### Exercise prompt
Reproduce the first line of the entries that follow and each later line, word for word, ending with the one containing "band gap 3.10".

### Recorded data
---*---
Calculated properties

crystal	symmetry	case	theory	remark	result	experiment
NbBr5	I4/m	-	optB88-vdW	-	conduction-band effective mass 0.99 m_e	-
SnZnPSb	I2_12_12_1, No. 24	-	DFT (PBEsol)	-	volume per atom 26.4 A^3/atom	-
Fe2BiTiO6	R3, No. 146	biaxially strained by -1% in the (11-20) plane	DFT (PBEsol)	-	DOS within ~0.2 eV of E_F 0.767 states/eV per atom; spin polarization ratio near the Fermi energy 17.53 %; largest on-site spin moment 3.520 Bohr magnetons; elastic strain energy 1.459 meV per atom; avg. in-plane stress (+ = tension) -1.936 GPa	-
gray antimony (Sb)	-	biaxially strained by +2.25% in the (0001) plane	DFT (r2SCAN)	without LO-TO splitting	highest optical phonon frequency at Γ 146 cm-1	unstrained Sb (A7 (Sb-I), R-3m): highest zone-centre phonon = 149.8 cm⁻¹ (300 K, Raman spectroscopy)
Fe2CeCaO6	R32, No. 155	-	DFT (PBEsol)	-	largest on-site spin moment 2.518 Bohr magnetons	-
BaPbZr2O6	Pmm2	-	PW91	-	volume per atom 15.1 A^3/atom	-
Ru2W3Si10	C2/m, No. 12	-	DFT (r2SCAN)	-	average nearest-neighbor distance at the 10-coordinate Ru site 2.587 Å	-
CrHg2O4	C2/c, No. 15	-	AM05	-	conduction-band effective mass 0.70 m_e	-
Zr3SiO8	R-3m, No. 166	-	DFT (PBE)	-	volume per atom 10.8 A^3/atom	-
trizinc diarsenide (Zn3As2)	Ia-3, No. 206	+2% (001) biaxial strain, out-of-plane dimension fixed	B3LYP	doubtful: the step to a band edge, which was taken from another method's bands, may not hold here	calculated band gap 0.87 eV	unstrained Zn3As2 (phase not stated): band gap = 0.9 eV
Ba2SnTiO6	Amm2	on the lattice of Pb2SnTiO6	DFT (PBE)	-	lowest optical-branch frequency at the BZ center (negative for an imaginary mode) 92.42 cm-1; average electronic part of the relative permittivity 4.968	-
Heusler SnFeRu2	-	biaxially strained by +2.4% in the (001) plane	DFT (PBEsol)	-	net spin moment 1.04 μB per atom	unstrained SnFeRu2 (Heusler, Fm-3m): saturation moment per atom = 0.825 μB (77 K, in a field of 7 kOe)
SnSiO4	C2, No. 5	-	DFT (PBEsol)	-	calculated band gap 3.10 eV	-
Ni3Mn3AsP2	P-6, No. 174	biaxially strained by +1.2% in the (0001) plane	DFT (PBEsol)	-	volume per atom 11.5 A^3/atom	-
RbCs3Cl4	Cmmm, No. 65	+1% uniaxial strain parallel to [010]	DFT (PBE)	-	volume per atom 36.0 A^3/atom	-
NbAgS3	R-3, No. 148	R3 atomic arrangement with 38% mixed pairs	DFT (PBEsol)	-	energy relative to the ordered R3c structure -41.88 meV per atom	-
Ga5AlAs6	Pm	-	PET-OMat-S (machine-learned potential)	-	G_H 38.82 GPa; E_VRH 95.95 GPa	-
GeTeO4	Cmmm, No. 65	-	DFT (PBEsol)	-	length of lattice vector a 6.755 Å; unit-cell edge length b 6.805 Å; lattice constant c 3.104 Å; crystal density 6.150 g/cm3; ⟨d_NN⟩ 1.960 Å	-
ZnCdS2	P3m1, No. 156	using the CdZnSe2 cell parameters	PBEsol+U	-	calculated direct gap E_g,dir 1.013 eV	-
NBT (NaBiTi2O6)	Fm-3m, No. 225	-	LAK	-	calculated direct gap E_g,dir 2.426 eV	Bi0.5Na0.5TiO3 (rhombohedral perovskite, R3c): band gap = 3.3 eV
AgAl3	P4/mmm	on the lattice of CoAl3	DFT (PBE)	-	DOS within ~0.2 eV of E_F 0.312 states/eV per atom; Fermi velocity averaged over the Fermi surface 10.52 10⁵ m/s; directionally averaged bare plasma frequency 9.433 eV; basal-plane Drude plasma energy ħω_p 10.09 eV; product of resistivity and electron mean free path, averaged over directions 7.158 10⁻¹⁶ Ω m²; resistivity–mean free path product in the basal plane 6.309 10⁻¹⁶ Ω m²	-
PX-phase lead titanium oxide	-	-	DFT (PBEsol)	-	volume per atom 14.5 A^3/atom	volume = 14.65 Å³/atom (293 K, diffraction)
zirconium orthogermanate (ZrGeO4)	Cmmm, No. 65	6 GPa	HSE06@PBE	-	calculated direct gap E_g,dir 3.355 eV	-
SnHf2SiO8	Immm, No. 71	-	DFT (r2SCAN)	-	crystal density 7.882 g/cm3; ⟨d_NN⟩ 1.912 Å; length of lattice vector a 6.553 Å; unit-cell edge length b 6.592 Å; lattice constant c 12.32 Å	-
---*---
### Result below
Calculated properties

crystal	symmetry	case	theory	remark	result	experiment
NbBr5	I4/m	-	optB88-vdW	-	conduction-band effective mass 0.99 m_e	-
SnZnPSb	I2_12_12_1, No. 24	-	DFT (PBEsol)	-	volume per atom 26.4 A^3/atom	-
Fe2BiTiO6	R3, No. 146	biaxially strained by -1% in the (11-20) plane	DFT (PBEsol)	-	DOS within ~0.2 eV of E_F 0.767 states/eV per atom; spin polarization ratio near the Fermi energy 17.53 %; largest on-site spin moment 3.520 Bohr magnetons; elastic strain energy 1.459 meV per atom; avg. in-plane stress (+ = tension) -1.936 GPa	-
gray antimony (Sb)	-	biaxially strained by +2.25% in the (0001) plane	DFT (r2SCAN)	without LO-TO splitting	highest optical phonon frequency at Γ 146 cm-1	unstrained Sb (A7 (Sb-I), R-3m): highest zone-centre phonon = 149.8 cm⁻¹ (300 K, Raman spectroscopy)
Fe2CeCaO6	R32, No. 155	-	DFT (PBEsol)	-	largest on-site spin moment 2.518 Bohr magnetons	-
BaPbZr2O6	Pmm2	-	PW91	-	volume per atom 15.1 A^3/atom	-
Ru2W3Si10	C2/m, No. 12	-	DFT (r2SCAN)	-	average nearest-neighbor distance at the 10-coordinate Ru site 2.587 Å	-
CrHg2O4	C2/c, No. 15	-	AM05	-	conduction-band effective mass 0.70 m_e	-
Zr3SiO8	R-3m, No. 166	-	DFT (PBE)	-	volume per atom 10.8 A^3/atom	-
trizinc diarsenide (Zn3As2)	Ia-3, No. 206	+2% (001) biaxial strain, out-of-plane dimension fixed	B3LYP	doubtful: the step to a band edge, which was taken from another method's bands, may not hold here	calculated band gap 0.87 eV	unstrained Zn3As2 (phase not stated): band gap = 0.9 eV
Ba2SnTiO6	Amm2	on the lattice of Pb2SnTiO6	DFT (PBE)	-	lowest optical-branch frequency at the BZ center (negative for an imaginary mode) 92.42 cm-1; average electronic part of the relative permittivity 4.968	-
Heusler SnFeRu2	-	biaxially strained by +2.4% in the (001) plane	DFT (PBEsol)	-	net spin moment 1.04 μB per atom	unstrained SnFeRu2 (Heusler, Fm-3m): saturation moment per atom = 0.825 μB (77 K, in a field of 7 kOe)
SnSiO4	C2, No. 5	-	DFT (PBEsol)	-	calculated band gap 3.10 eV	-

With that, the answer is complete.